### WORK ITEM
Using the listing below, return every line that includes "geometry".
━━━━━━━━━━━━━━━━━━━━━━━━━━━━━━
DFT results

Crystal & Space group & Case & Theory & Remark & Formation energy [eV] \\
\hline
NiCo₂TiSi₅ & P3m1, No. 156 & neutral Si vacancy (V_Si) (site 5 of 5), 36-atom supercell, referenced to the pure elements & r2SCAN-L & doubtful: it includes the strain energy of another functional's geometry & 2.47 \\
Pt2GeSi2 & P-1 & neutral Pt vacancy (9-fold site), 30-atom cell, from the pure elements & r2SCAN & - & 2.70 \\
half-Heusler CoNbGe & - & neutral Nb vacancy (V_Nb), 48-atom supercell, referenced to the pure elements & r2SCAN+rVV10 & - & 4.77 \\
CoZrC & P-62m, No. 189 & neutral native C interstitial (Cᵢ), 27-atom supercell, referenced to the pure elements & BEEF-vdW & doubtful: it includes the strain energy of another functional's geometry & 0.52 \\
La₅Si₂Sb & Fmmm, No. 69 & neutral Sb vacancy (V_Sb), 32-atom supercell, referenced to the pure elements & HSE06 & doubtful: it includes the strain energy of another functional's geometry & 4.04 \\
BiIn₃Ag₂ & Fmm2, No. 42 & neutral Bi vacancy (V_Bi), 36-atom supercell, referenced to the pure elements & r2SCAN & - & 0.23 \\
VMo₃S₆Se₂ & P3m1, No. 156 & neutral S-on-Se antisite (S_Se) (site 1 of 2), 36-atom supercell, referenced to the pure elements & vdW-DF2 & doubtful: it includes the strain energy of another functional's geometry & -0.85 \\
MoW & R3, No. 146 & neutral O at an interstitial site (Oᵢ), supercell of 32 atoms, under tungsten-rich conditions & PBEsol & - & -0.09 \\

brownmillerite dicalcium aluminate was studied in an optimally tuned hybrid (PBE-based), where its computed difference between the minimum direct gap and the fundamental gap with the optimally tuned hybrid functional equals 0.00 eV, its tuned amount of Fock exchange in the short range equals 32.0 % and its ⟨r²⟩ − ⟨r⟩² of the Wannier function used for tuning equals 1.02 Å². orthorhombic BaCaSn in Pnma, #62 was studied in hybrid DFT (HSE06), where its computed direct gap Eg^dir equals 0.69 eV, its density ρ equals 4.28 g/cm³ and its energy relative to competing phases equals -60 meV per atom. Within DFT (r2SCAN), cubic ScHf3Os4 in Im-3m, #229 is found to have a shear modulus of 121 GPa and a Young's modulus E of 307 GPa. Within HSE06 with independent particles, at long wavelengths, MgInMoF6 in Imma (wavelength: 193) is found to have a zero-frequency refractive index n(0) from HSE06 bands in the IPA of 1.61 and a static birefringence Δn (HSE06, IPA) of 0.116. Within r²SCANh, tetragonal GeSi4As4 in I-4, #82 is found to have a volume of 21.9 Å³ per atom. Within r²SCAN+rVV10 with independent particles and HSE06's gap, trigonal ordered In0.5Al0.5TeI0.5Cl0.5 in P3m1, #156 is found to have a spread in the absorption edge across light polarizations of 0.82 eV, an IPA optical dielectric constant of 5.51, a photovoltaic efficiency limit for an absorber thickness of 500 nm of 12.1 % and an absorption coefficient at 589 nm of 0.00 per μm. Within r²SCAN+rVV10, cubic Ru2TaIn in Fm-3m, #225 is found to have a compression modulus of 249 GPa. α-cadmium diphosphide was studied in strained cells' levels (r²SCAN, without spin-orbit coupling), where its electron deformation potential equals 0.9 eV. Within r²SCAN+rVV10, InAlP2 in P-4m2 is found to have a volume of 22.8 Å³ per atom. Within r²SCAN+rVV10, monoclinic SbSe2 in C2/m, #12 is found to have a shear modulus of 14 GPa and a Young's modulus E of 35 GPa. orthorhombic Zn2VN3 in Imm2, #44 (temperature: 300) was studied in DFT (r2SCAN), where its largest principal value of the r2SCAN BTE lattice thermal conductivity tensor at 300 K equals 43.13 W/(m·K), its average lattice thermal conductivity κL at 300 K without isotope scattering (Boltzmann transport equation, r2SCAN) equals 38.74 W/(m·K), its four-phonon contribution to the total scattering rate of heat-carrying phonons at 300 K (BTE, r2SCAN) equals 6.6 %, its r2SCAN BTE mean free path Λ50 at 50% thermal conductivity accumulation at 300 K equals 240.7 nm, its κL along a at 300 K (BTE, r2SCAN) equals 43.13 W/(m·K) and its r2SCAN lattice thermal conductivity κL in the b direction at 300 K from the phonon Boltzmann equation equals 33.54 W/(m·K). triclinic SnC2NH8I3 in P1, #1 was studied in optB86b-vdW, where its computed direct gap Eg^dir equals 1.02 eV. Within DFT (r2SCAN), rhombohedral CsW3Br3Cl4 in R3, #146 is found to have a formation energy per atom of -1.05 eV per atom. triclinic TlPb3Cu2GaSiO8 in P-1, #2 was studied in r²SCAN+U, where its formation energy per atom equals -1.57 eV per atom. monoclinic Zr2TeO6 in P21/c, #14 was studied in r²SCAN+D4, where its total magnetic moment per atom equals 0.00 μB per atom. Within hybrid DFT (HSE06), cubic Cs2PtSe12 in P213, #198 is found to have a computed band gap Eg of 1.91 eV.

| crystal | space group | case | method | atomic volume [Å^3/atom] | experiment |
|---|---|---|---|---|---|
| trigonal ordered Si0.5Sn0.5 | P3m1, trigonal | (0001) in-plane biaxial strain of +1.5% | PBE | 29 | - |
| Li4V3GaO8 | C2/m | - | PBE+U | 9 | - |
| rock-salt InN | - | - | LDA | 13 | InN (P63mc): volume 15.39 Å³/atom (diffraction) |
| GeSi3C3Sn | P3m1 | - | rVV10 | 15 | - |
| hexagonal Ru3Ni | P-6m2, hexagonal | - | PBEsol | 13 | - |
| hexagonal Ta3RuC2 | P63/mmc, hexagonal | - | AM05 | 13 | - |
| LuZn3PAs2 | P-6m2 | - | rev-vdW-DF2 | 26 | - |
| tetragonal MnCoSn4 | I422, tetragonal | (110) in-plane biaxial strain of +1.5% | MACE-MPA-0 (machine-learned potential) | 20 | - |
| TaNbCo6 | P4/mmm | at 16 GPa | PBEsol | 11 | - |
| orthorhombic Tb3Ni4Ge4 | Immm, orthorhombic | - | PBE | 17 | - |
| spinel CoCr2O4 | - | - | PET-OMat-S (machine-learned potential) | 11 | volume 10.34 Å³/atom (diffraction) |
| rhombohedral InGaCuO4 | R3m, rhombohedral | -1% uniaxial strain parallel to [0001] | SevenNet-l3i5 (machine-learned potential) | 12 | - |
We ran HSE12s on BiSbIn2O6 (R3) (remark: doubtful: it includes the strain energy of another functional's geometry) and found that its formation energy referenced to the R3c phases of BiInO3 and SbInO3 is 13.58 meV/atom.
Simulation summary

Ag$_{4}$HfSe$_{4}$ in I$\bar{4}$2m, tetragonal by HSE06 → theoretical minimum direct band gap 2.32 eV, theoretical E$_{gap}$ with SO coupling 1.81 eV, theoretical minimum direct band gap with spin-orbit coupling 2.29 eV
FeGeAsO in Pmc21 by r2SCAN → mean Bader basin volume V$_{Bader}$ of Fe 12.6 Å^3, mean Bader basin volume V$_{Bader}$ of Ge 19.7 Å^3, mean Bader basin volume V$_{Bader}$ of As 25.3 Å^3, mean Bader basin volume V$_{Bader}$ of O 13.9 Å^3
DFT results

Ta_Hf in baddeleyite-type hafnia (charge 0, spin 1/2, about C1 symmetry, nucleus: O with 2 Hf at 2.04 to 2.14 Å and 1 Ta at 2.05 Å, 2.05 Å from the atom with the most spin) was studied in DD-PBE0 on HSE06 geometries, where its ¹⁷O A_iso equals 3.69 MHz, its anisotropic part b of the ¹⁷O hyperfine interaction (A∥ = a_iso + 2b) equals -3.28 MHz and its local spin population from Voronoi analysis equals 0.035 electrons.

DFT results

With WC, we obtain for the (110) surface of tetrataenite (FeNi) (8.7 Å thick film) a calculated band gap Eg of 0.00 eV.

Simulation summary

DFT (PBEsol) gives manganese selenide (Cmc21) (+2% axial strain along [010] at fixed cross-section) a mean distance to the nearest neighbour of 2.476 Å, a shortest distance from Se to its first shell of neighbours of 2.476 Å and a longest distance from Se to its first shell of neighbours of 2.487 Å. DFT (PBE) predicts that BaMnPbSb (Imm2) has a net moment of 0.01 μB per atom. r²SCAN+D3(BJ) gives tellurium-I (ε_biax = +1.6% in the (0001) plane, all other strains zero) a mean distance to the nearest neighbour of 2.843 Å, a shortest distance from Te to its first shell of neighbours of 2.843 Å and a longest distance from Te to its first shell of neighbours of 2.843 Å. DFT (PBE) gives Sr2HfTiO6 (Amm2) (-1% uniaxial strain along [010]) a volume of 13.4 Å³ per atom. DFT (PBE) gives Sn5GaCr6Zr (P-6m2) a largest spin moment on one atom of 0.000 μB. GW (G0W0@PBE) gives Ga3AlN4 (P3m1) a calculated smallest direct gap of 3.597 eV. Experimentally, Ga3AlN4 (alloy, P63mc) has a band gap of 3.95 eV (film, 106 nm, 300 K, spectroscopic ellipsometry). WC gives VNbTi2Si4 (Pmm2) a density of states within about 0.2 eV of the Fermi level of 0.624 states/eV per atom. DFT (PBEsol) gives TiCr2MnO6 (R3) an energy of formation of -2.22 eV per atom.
━━━━━━━━━━━━━━━━━━━━━━━━━━━━━━
### WRITTEN SOLUTION
NiCo₂TiSi₅ & P3m1, No. 156 & neutral Si vacancy (V_Si) (site 5 of 5), 36-atom supercell, referenced to the pure elements & r2SCAN-L & doubtful: it includes the strain energy of another functional's geometry & 2.47 \\
CoZrC & P-62m, No. 189 & neutral native C interstitial (Cᵢ), 27-atom supercell, referenced to the pure elements & BEEF-vdW & doubtful: it includes the strain energy of another functional's geometry & 0.52 \\
La₅Si₂Sb & Fmmm, No. 69 & neutral Sb vacancy (V_Sb), 32-atom supercell, referenced to the pure elements & HSE06 & doubtful: it includes the strain energy of another functional's geometry & 4.04 \\
VMo₃S₆Se₂ & P3m1, No. 156 & neutral S-on-Se antisite (S_Se) (site 1 of 2), 36-atom supercell, referenced to the pure elements & vdW-DF2 & doubtful: it includes the strain energy of another functional's geometry & -0.85 \\
We ran HSE12s on BiSbIn2O6 (R3) (remark: doubtful: it includes the strain energy of another functional's geometry) and found that its formation energy referenced to the R3c phases of BiInO3 and SbInO3 is 13.58 meV/atom.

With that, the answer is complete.